As part of his trip to Asia, U.S. Secretary of State Mike Pompeo announced nearly $300 million “to reinforce security cooperation” in the Indo-Pacific, a region that spans from India to the Pacific Ocean.

The secretary said August 4 that the new funding overall will “strengthen maritime security, develop humanitarian-assistance and peacekeeping capabilities, and enhance programs that counter transnational threats.”

The security assistance will fund projects in Bangladesh, Indonesia, Mongolia, Nepal, Pacific islands, the Philippines, Sri Lanka, Vietnam and others.

The effort includes an initiative in the Bay of Bengal, home to sea lanes linking the Indian Ocean to East Asia. The U.S. will work with India, Bangladesh, Sri Lanka and others to share commercial shipping information to help improve security and respond to emerging threats.

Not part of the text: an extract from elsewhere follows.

DFT results

N(CH3)2* on Mo(111), 1.2 nm² of surface per periodic cell / rev-vdW-DF2 / mean formation energy per adsorbate (0.8 per nm², against CH4(g), NH3(g) and H2(g)) 0.53 eV / mean formation energy per adsorbate (1.7 per nm², against CH4(g), NH3(g) and H2(g)) 0.51 eV / mean formation energy per adsorbate (2.5 per nm², against CH4(g), NH3(g) and H2(g)) 0.50 eV / mean formation energy per adsorbate (3.3 per nm², against CH4(g), NH3(g) and H2(g)) 0.58 eV / mean formation energy per adsorbate (4.2 per nm², against CH4(g), NH3(g) and H2(g)) 0.67 eV / mean formation energy per adsorbate (5.0 per nm², against CH4(g), NH3(g) and H2(g)) 0.79 eV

Mike Pompeo seated at desk with microphone [State Dept.]
Secretary of State Mike Pompeo in Singapore, where he outlined U.S. initiatives for the Indo-Pacific area. [State Dept.]

The secretary’s speech was the second in a series detailing U.S. involvement in the Indo-Pacific. The first, on July 30, included $113 million in U.S. economic assistance for the region, which the secretary called “a down payment on a new era in American economic commitment to a free and open Indo-Pacific.”

Pompeo was in Asia for the 51st meeting of the Association of Southeast Asian Nations. ASEAN was created in August 1967 by five countries that wanted to work together to address challenges in Southeast Asia. The group has grown to 10 countries.

Building partnerships

As part of the initiative, the U.S. will help develop programs that give countries a clearer picture of coasts and waters. These “domain awareness” systems will feature crewed and uncrewed aircraft and vessels and will help improve search and rescue capabilities for countries responding to disasters.

The U.S. also will partner with countries in the region to stop human trafficking and drug smuggling and strengthen the rule of law. Already, the U.S. helps countries through “shiprider” programs, in which law enforcement officers from a coastal state can travel on U.S. vessels and prosecute illegal activities in their countries’ exclusive economic zones.

“We look forward to ASEAN’s continued centrality in the Indo-Pacific region,” the secretary said.